NUPGE launched the 100 champions for change initiative in 2010‚ a member-to-member education campaign that fought back against Prime Minister Stephen Harper's right-wing austerity measures taking hold across Canada.

After four years of a Conservative government under prime minister Stephen Harper, NUPGE launched the 100 champions for change initiative in 2010 – a member-to-member education campaign that fought back against Harper’s right-wing austerity measures taking hold across Canada. HSA member Rachel Tutte was one of four HSA members to sign up as a champion. She believes the campaign came at an important time. 

“That campaign was really aimed at basic economic education, which I think is something that unions have stopped doing for decades, and was really needing to be done. I remember [then-NUPGE Secretary Treasurer] Larry Brown relating a story of being at a political – I believe it was a municipal election – townhall. 

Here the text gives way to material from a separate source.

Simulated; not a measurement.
{"formula": "Zr5Sn3", "space_group": "P6_3/mcm", "property": "relaxed structure and ground state", "method": {"name": "r²SCAN", "program": "VASP 6.6.1", "in_general": "The crystal is relaxed with density functional theory in VASP, a plane-wave PAW code, using r²SCAN, a meta-GGA functional, with spin. DFT starts from a learned potential's guess (PET-MAD or PET-OMat) where that lies near the starting structure, and from the starting structure too where the guess goes far. A few collinear magnetic orders are tried wherever a moment survives, and the relaxation keeps the starting symmetry unless such an order lowers it. All this is at 0 K, for perfectly ordered crystals, without zero-point energy, spin–orbit coupling, a Hubbard U or long-range dispersion forces. VASP gives the energies, forces and stresses, and our own optimiser moves the atoms and the cell, with the stress corrected for the finite cutoff.", "caveats": ["Grey tin, the reference for Sn, really lies about 0.02 eV per atom below white tin, the metal (Mehl et al., arXiv:2010.07168), and r²SCAN makes that 0.13. So a metal's formation energy can be about 0.1 eV too high for each Sn atom, as our fit to measured intermetallics also finds, with a wide scatter. That changes its energy above competing phases only as far as elemental Sn is one of those competing phases."]}, "notes": ["Grey tin, the reference for Sn, really lies about 0.02 eV per atom below white tin, the metal (Mehl et al., arXiv:2010.07168), and r²SCAN makes that 0.13. So a metal's formation energy can be about 0.1 eV too high for each Sn atom, as our fit to measured intermetallics also finds, with a wide scatter. That changes its energy above competing phases only as far as elemental Sn is one of those competing phases."], "values": {"volume_Å3_per_atom": 22.79, "density_g_per_cm3": 7.4, "formation_energy_eV_per_atom": -0.634, "cohesive_energy_eV_per_atom": 5.39, "band_gap_eV": 0.0, "magnetic_order": "none"}, "structure": {"cell": {"a": 8.524, "c": 5.795}, "sites": [["Zr", "4d", "1/3", "2/3", 0], ["Zr", "6g", 0.2482, 0, 0.25], ["Sn", "6g", 0.6089, 0, 0.25]], "relaxed_in": "r²SCAN", "starting_structure": "a calculated one from the Materials Project", "before_relaxation": {"space_group": "P6_3/mcm", "cell": {"a": 8.524, "c": 5.798}, "sites": [["Zr", "4d", "1/3", "2/3", 0], ["Zr", "6g", 0.2493, 0, 0.25], ["Sn", "6g", 0.6092, 0, 0.25]]}}, "notes_on_the_results": {"notes": ["Relaxed Zr₅Sn₃: space group P6_3/mcm, 16 atoms in the primitive cell, 22.79 Å³ per atom, 7.40 g/cm³", "Neighbours: Zr1 has 8 Zr (2 at 2.90 and 6 at 3.57 Å) and 6 Sn at 3.00 Å. Zr2 has 5 Sn (2 at 2.92, 1 at 3.07 and 2 at 3.14 Å) and 10 Zr (4 at 3.57, 4 at 3.59 and 2 at 3.66 Å). Sn has 9 Zr at 2.92 to 3.14 Å and 2 Sn at 3.44 Å.", "Formation energy: −0.634 eV per atom, from ω-Zr (space group P6/mmm, lower in r²SCAN than its usual form) and grey Sn (space group Fd-3m).", "Cohesive energy: 5.39 eV per atom, from free atoms. The elements' own are Zr 5.68, Sn 3.22. These all leave out spin–orbit coupling, which usually lowers a free atom's energy more than a bound one's, and so would probably lower the crystal's cohesive energy by up to about 0.18 eV per atom.", "Magnetism: no moments. No lower state came from starting with parallel spins.", "Band gap (r²SCAN): none, so it is a metal. The density of states at the Fermi level, averaged over about 0.1 eV, is 0.49 per eV per atom."]}, "run_times": {"this_calculation": ["VASP, r²SCAN single point, 3 runs (16 atoms, light settings): from 12 min (96 k-points) to 25 min (96 k-points, spin-polarised) on 4 vCPUs (AMD EPYC), summing to 52 min.", "VASP, r²SCAN single point (16 atoms, 175 k-points): 7.0 min on 16 vCPUs (AMD EPYC).", "The learned potential PET-OMat, finite-difference Hessian to precondition DFT's relaxation, 2 runs (16 atoms): 13 to 15 s each on 4 vCPUs.", "VASP, r²SCAN relaxation, 2 runs (16 atoms): 12 min (80 k-points, 3 steps) and 16 min (175 k-points, 2 steps) on 16 vCPUs (AMD EPYC).", "VASP, r²SCAN single point with band energies (16 atoms, 175 k-points, bands at 64 k-points): 18 min on 16 vCPUs (Intel Xeon).", "Together these used 17 vCPU-hours."]}}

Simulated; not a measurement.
{"formula": "Mn(SO2)2(AsF6)2", "space_group": "Fdd2", "property": "electronic permittivity and Born charges", "method": {"name": "HSE06 perturbation theory, with the ions held, on the structure from r²SCAN+U (U = 1.7 eV on Mn), in its magnetic order", "program": "dft", "known_error": "In our tests of HSE06 on 15 magnetic insulators, beside four in which it gave no value or didn't finish, the electronic permittivity was typically 6% from the measured one, and no crystal's mean error was much over 10%, except in two compounds of Eu, whose values were 20 and 51% too high."}, "notes": ["The indices and the reflectance, at normal incidence, hold well below the gap and above the vibrations, and the polarisability is by Clausius and Mossotti's relation. A single permittivity is a mean over directions, and the single index and the reflectance follow from the mean electronic permittivity. The principal indices are listed lowest first, and the birefringence is their spread.", "Tensors have x along a and y in the plane of a and b, and a Born tensor is that of the atom at its site's listed position, with a row for each direction of the field. An element's sites are numbered in the structure's order.", "The structure's stability wasn't tested in HSE06.", "The remaining notes are on the crystal's structure and ground state.", "In our tests on five chlorides and bromides, the gap in r²SCAN with a U was up to 1.5 eV too narrow. We have tested no fluoride, whose gap may be several eV too narrow.", "r²SCAN+U can choose the wrong magnetic order, or give one to a crystal that really has none."], "values": {"electronic_permittivity": 2.07, "refractive_index": 1.44, "principal_refractive_indices": [1.417, 1.442, 1.452], "birefringence": 0.035, "reflectance_below_the_gap": 0.032, "electronic_polarisability_Å3_per_formula_unit": 19.3, "electronic_permittivity_tensor": [[2.08, 0, 0], [0, 2.11, 0], [0, 0, 2.01]], "born_charges_e": [{"site": "Mn", "mean": 2.56, "tensor": [[2.69, -0.15, 0], [-0.1, 2.69, 0], [0, 0, 2.31]]}, {"site": "As", "mean": 4.02, "tensor": [[3.9, -0.01, 0.23], [0, 4.2, 0.12], [0.29, -0.1, 3.95]]}, {"site": "S", "mean": 1.77, "tensor": [[1.84, 0.83, -0.06], [0.78, 1.92, 0.13], [-0.19, 0.05, 1.55]]}, {"site": "O1", "mean": -0.65, "tensor": [[-0.54, -0.36, -0.32], [-0.24, -0.68, -0.48], [0.04, -0.11, -0.73]]}, {"site": "O2", "mean": -1.07, "tensor": [[-1.31, 0.73, -0.61], [0.88, -1.13, 0.5], [-0.27, 0.1, -0.79]]}, {"site": "F1", "mean": -0.81, "tensor": [[-0.93, 0.08, 0.24], [0.06, -0.69, -0.04], [0.21, 0.02, -0.82]]}, {"site": "F2", "mean": -0.79, "tensor": [[-0.8, -0.02, -0.25], [-0.01, -0.62, -0.04], [-0.27, -0.04, -0.94]]}, {"site": "F3", "mean": -0.81, "tensor": [[-0.97, -0.1, -0.25], [-0.1, -0.64, -0.09], [-0.25, -0.07, -0.82]]}, {"site": "F4", "mean": -1.02, "tensor": [[-0.74, -0.3, 0.03], [-0.28, -1.73, 0.16], [0, 0.11, -0.6]]}, {"site": "F5", "mean": -1.03, "tensor": [[-1.11, 0.15, 0.62], [0.17, -0.68, -0.21], [0.62, -0.16, -1.31]]}, {"site": "F6", "mean": -0.87, "tensor": [[-0.68, 0.05, -0.01], [-0.02, -1.3, 0.12], [-0.01, 0.2, -0.65]]}]}, "structure": {"cell": {"a": 15.06, "b": 18.086, "c": 9.063}, "sites": [["Mn", "8a", 0, 0, 0.0061], ["As", "16b", 0.0893, 0.1927, 0.946], ["S", "16b", 0.0943, 0.1536, 0.4628], ["O", "16b", 0.0649, 0.1054, 0.3477], ["O", "16b", 0.0871, 0.4571, 0.6728], ["F", "16b", 0.0033, 0.2031, 0.0699], ["F", "16b", 0.0168, 0.1834, 0.802], ["F", "16b", 0.0708, 0.4278, 0.0846], ["F", "16b", 0.0838, 0.0951, 0.9812], ["F", "16b", 0.0854, 0.4486, 0.3491], ["F", "16b", 0.0964, 0.2873, 0.9234]], "relaxed_in": "r²SCAN+U (U = 1.7 eV on Mn)", "starting_structure": "a measured one from the Crystallography Open Database"}, "ground_state": {"method": "r²SCAN+U", "program": "dft", "energy_above_hull_meV_per_atom": 27, "magnetic_order": "antiferromagnetic"}, "run_times": {"this_property": ["HSE06 single point (42 atoms, 4 k-points, spin-polarised): 77 s on 16 vCPUs (AMD EPYC).", "HSE06 DFPT permittivity and Born charges with their ground state (42 atoms, 4 k-points, spin-polarised): 22 min on 32 vCPUs (AMD EPYC).", "Together these used 12 vCPU-hours."]}}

And there were a lot of firefighters in the hall, and they were obviously paid through municipal taxes. And these firefighters were cheering every time the local politician was talking about how we all need to cut taxes. The light went on that even people who are in unions and whose wages are paid through people’s taxes were not really necessarily connecting the dots of what are taxes are used for, and how that was a cost-efficient way for us to all have the kinds of public services that keep us healthy and safe. 

That campaign was meant to help educate the union members – the different unions that make up NUPGE. It was a train-the-trainer model where the people at the start went to campaign school, and there was lots of education and opportunities to ask questions. And we got PowerPoints and information to then take back, and we were involved in training the trainer in our local areas… We engaged quite a bit but I think it could have been much bigger than it was. There’s always competing priorities within unions, but the information and education that we were given through that, and then passed on through various different ways to our members, did address an area of background education about public services that was really necessary.”